● WHAT TO PRODUCE
Output, word for word, the lines of this listing that fall between the line with "Q: What does r²SCAN give for ThPb5K3F17" and the line with "Answer: density 4.56", counting both of those lines, and no others.

● DATA SHOWN
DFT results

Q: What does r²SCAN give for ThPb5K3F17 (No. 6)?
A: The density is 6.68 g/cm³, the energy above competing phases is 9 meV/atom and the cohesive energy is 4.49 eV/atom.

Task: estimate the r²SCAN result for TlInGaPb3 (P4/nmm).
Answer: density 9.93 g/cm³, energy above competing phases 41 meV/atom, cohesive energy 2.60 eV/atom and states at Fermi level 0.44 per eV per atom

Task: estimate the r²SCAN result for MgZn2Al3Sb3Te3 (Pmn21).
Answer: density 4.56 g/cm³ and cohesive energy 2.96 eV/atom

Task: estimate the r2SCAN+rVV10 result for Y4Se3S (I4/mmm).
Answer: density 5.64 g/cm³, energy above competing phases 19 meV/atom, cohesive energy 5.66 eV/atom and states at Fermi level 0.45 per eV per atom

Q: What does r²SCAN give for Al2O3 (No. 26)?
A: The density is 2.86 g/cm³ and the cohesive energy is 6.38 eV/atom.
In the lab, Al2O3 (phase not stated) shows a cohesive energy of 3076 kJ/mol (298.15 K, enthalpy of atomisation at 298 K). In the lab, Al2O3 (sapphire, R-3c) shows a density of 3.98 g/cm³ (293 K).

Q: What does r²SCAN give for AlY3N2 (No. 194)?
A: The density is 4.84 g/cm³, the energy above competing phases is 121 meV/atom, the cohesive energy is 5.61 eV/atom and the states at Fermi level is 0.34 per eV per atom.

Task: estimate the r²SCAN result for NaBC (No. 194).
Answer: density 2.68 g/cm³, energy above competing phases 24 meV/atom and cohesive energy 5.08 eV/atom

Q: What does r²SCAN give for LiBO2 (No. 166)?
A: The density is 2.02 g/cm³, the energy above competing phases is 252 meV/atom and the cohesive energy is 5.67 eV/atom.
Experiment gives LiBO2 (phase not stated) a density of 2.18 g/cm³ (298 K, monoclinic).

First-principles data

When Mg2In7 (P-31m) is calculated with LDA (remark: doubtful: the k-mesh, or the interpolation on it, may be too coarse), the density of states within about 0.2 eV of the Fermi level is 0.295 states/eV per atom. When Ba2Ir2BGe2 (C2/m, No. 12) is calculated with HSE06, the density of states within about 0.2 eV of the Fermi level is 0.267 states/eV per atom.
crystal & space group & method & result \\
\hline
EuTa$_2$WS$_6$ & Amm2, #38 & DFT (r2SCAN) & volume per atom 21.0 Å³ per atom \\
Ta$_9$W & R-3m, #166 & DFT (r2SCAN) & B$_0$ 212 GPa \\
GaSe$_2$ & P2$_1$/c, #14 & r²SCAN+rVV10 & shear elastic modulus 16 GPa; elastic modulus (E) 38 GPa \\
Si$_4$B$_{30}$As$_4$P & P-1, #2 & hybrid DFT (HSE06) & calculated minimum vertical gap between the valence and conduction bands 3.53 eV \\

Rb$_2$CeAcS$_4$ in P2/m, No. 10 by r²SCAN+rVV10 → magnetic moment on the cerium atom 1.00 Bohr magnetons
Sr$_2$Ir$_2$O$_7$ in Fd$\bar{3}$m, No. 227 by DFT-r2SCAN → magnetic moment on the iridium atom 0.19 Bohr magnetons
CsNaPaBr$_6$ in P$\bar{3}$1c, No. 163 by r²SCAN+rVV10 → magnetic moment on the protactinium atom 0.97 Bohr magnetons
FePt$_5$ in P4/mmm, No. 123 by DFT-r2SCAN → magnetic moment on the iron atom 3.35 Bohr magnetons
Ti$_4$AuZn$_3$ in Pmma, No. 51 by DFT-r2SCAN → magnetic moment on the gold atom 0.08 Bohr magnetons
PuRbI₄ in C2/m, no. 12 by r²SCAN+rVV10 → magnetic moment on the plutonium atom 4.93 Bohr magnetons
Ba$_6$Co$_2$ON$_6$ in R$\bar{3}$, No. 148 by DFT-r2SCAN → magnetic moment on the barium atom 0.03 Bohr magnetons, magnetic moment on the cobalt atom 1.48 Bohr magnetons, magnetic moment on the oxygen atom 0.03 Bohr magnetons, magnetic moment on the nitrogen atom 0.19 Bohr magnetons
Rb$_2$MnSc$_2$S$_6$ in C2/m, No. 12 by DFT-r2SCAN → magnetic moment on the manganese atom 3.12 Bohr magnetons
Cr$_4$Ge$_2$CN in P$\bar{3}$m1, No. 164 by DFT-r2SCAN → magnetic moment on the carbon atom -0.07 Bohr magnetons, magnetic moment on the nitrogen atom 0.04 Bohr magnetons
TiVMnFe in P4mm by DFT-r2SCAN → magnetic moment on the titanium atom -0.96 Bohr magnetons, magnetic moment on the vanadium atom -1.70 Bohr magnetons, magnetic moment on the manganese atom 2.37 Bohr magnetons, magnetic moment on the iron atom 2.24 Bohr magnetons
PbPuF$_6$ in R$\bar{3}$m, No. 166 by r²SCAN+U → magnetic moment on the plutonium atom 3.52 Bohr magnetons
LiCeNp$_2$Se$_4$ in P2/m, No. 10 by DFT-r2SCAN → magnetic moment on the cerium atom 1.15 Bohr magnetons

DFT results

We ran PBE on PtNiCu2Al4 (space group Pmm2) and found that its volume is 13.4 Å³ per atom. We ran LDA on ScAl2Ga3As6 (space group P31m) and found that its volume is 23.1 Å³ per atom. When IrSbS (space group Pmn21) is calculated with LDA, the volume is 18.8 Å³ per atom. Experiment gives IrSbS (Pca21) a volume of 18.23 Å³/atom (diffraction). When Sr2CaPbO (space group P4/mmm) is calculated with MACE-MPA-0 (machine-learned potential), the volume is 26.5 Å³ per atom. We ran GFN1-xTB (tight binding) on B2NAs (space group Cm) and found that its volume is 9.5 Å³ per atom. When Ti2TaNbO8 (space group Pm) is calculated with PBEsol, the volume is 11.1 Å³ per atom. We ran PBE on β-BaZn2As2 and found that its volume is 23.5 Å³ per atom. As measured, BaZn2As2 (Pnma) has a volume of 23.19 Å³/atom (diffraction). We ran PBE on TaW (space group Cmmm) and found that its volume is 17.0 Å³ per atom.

...

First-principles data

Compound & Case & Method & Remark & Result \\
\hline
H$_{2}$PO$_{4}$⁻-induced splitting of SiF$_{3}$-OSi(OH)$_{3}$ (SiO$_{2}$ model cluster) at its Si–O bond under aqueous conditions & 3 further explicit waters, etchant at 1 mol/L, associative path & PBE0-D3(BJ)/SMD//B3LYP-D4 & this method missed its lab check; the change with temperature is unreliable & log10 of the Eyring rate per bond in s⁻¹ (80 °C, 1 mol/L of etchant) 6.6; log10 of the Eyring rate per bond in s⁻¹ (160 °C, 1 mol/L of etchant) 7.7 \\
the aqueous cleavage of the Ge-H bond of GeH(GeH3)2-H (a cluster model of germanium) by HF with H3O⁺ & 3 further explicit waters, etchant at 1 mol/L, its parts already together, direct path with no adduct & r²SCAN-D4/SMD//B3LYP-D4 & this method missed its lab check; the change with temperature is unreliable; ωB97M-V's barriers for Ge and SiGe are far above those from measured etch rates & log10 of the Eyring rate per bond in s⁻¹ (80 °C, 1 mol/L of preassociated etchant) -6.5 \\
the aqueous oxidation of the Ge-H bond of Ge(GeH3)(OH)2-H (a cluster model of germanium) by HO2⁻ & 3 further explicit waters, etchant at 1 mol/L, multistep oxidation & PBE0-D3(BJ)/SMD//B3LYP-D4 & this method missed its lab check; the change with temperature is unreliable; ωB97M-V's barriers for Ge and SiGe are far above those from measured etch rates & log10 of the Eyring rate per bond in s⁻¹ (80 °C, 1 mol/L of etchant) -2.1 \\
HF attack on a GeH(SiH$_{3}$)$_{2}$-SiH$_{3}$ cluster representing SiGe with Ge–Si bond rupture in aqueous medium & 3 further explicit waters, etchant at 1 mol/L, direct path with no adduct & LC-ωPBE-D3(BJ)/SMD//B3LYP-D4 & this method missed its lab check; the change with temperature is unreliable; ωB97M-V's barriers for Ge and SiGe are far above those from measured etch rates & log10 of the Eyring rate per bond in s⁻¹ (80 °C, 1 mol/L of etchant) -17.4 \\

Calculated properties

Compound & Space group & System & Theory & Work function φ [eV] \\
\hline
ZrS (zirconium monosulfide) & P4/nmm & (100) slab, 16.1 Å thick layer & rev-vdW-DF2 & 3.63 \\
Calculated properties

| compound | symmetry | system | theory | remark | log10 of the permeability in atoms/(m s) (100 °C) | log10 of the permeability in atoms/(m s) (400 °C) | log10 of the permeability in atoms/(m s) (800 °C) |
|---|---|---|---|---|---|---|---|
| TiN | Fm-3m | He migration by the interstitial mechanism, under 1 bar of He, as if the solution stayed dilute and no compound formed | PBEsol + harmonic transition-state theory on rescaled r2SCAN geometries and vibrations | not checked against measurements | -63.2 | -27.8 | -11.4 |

...

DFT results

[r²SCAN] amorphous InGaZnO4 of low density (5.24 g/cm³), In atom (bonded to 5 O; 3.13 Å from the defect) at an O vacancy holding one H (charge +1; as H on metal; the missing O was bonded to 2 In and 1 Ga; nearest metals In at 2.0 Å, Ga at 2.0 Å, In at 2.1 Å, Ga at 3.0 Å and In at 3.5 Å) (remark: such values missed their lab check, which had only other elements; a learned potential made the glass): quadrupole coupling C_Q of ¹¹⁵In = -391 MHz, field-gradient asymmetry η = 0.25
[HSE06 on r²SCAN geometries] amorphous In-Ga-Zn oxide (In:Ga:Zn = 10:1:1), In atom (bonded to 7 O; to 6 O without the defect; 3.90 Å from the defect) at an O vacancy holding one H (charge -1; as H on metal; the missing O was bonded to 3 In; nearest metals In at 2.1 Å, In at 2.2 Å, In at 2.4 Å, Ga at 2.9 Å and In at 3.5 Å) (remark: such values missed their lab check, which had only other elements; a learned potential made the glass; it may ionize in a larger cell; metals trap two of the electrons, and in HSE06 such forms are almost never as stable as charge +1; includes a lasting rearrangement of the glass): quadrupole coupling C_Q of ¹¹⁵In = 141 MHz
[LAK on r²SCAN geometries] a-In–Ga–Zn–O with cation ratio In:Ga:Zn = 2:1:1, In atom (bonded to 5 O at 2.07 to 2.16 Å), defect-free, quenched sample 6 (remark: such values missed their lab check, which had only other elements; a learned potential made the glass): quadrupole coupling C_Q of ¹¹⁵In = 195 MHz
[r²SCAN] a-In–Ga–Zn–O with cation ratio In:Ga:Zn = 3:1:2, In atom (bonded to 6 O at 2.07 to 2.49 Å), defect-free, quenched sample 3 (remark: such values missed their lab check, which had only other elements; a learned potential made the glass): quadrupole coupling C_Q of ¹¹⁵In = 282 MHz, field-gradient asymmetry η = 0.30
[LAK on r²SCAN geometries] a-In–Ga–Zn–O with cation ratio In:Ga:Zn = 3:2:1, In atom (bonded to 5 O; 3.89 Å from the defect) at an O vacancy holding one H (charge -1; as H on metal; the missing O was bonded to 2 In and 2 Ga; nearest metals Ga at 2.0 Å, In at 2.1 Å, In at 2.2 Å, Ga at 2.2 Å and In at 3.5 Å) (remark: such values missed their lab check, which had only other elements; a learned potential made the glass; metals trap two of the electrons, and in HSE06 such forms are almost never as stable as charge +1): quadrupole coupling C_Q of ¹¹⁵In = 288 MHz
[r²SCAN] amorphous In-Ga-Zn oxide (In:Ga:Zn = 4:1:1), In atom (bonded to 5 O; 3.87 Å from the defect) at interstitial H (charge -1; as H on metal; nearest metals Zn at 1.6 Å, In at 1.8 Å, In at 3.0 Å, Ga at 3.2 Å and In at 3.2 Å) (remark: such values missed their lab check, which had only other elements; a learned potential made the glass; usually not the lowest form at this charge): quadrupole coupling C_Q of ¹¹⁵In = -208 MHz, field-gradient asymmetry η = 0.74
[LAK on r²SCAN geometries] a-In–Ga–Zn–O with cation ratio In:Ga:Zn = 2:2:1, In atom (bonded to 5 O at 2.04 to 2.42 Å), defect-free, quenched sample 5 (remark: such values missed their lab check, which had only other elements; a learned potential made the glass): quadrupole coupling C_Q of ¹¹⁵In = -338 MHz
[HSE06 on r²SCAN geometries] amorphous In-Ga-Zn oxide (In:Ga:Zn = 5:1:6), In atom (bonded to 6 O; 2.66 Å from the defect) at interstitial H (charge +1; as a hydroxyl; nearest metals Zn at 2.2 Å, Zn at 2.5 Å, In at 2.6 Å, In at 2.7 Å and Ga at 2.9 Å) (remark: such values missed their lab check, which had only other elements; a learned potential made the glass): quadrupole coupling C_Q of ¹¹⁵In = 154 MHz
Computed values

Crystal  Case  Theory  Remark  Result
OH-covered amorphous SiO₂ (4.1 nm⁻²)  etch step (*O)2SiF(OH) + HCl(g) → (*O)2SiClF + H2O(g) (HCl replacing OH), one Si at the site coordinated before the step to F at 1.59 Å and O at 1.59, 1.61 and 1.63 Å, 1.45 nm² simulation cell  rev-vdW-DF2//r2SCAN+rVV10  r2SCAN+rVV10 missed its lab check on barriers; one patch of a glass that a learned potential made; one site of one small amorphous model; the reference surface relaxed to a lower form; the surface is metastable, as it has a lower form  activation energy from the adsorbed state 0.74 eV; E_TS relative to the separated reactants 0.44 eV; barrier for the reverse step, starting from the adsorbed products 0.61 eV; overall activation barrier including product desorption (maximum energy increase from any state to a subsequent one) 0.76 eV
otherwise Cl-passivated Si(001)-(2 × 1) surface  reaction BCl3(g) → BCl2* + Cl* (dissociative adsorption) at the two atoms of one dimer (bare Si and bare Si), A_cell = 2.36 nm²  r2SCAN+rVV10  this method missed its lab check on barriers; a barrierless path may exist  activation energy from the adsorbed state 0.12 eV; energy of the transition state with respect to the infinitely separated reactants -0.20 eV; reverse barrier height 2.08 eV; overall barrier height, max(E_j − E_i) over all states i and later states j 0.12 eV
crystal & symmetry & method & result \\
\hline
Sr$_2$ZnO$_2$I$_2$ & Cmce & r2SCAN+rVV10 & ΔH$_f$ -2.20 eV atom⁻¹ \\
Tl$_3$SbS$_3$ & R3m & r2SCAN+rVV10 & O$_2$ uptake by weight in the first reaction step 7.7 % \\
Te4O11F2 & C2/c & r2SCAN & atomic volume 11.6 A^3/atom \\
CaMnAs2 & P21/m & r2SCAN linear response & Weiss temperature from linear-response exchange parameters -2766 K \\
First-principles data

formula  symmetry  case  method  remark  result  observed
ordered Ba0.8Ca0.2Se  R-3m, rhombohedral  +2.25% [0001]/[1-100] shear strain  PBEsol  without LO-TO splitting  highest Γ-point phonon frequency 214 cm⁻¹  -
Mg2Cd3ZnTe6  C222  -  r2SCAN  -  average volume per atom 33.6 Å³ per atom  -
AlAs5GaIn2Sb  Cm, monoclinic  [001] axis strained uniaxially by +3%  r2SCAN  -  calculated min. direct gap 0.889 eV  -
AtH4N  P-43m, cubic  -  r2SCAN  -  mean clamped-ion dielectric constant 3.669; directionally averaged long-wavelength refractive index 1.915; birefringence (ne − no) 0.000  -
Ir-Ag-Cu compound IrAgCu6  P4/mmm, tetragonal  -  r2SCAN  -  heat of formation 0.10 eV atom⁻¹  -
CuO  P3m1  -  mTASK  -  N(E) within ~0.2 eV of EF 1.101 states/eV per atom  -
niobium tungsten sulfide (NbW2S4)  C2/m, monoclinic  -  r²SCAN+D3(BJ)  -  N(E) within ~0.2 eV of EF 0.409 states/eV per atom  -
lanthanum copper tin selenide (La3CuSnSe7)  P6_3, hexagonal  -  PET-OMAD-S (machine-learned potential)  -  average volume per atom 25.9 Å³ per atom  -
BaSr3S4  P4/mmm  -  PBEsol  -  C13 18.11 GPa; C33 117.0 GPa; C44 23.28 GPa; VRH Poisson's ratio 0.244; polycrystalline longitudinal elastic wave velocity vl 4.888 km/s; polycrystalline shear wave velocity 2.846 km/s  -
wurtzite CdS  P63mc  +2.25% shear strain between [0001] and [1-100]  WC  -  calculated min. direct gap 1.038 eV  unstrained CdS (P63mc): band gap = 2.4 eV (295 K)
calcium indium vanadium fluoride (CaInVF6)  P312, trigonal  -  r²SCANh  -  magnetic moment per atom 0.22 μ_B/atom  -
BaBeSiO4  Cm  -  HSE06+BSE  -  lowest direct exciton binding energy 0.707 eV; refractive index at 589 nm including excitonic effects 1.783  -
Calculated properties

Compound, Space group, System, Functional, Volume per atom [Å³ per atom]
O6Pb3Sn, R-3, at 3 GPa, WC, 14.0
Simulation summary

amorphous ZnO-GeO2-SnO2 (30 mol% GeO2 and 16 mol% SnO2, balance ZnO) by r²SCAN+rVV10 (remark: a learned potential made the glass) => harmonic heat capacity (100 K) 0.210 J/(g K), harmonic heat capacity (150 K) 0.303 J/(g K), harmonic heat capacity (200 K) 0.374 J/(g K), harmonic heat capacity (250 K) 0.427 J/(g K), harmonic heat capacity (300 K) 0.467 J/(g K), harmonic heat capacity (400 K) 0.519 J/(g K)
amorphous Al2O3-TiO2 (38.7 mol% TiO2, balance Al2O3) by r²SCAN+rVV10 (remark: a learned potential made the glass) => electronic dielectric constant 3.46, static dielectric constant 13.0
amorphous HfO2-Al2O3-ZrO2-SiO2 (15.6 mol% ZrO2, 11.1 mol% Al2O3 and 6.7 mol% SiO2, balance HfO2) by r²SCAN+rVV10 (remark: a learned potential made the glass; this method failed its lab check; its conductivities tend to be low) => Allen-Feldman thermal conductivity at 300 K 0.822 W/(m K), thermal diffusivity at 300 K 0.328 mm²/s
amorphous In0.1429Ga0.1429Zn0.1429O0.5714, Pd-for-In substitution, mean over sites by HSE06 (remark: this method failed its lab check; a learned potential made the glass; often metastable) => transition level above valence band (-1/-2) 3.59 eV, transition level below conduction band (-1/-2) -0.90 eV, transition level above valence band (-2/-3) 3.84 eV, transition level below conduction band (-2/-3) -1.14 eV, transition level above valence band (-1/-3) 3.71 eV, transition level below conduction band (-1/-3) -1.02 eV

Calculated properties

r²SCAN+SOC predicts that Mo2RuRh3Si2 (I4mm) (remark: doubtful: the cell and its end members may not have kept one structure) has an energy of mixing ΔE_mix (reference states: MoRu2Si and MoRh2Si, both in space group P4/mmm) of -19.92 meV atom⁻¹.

● OUTPUT FOR THIS EXERCISE
Q: What does r²SCAN give for ThPb5K3F17 (No. 6)?
A: The density is 6.68 g/cm³, the energy above competing phases is 9 meV/atom and the cohesive energy is 4.49 eV/atom.

Task: estimate the r²SCAN result for TlInGaPb3 (P4/nmm).
Answer: density 9.93 g/cm³, energy above competing phases 41 meV/atom, cohesive energy 2.60 eV/atom and states at Fermi level 0.44 per eV per atom

Task: estimate the r²SCAN result for MgZn2Al3Sb3Te3 (Pmn21).
Answer: density 4.56 g/cm³ and cohesive energy 2.96 eV/atom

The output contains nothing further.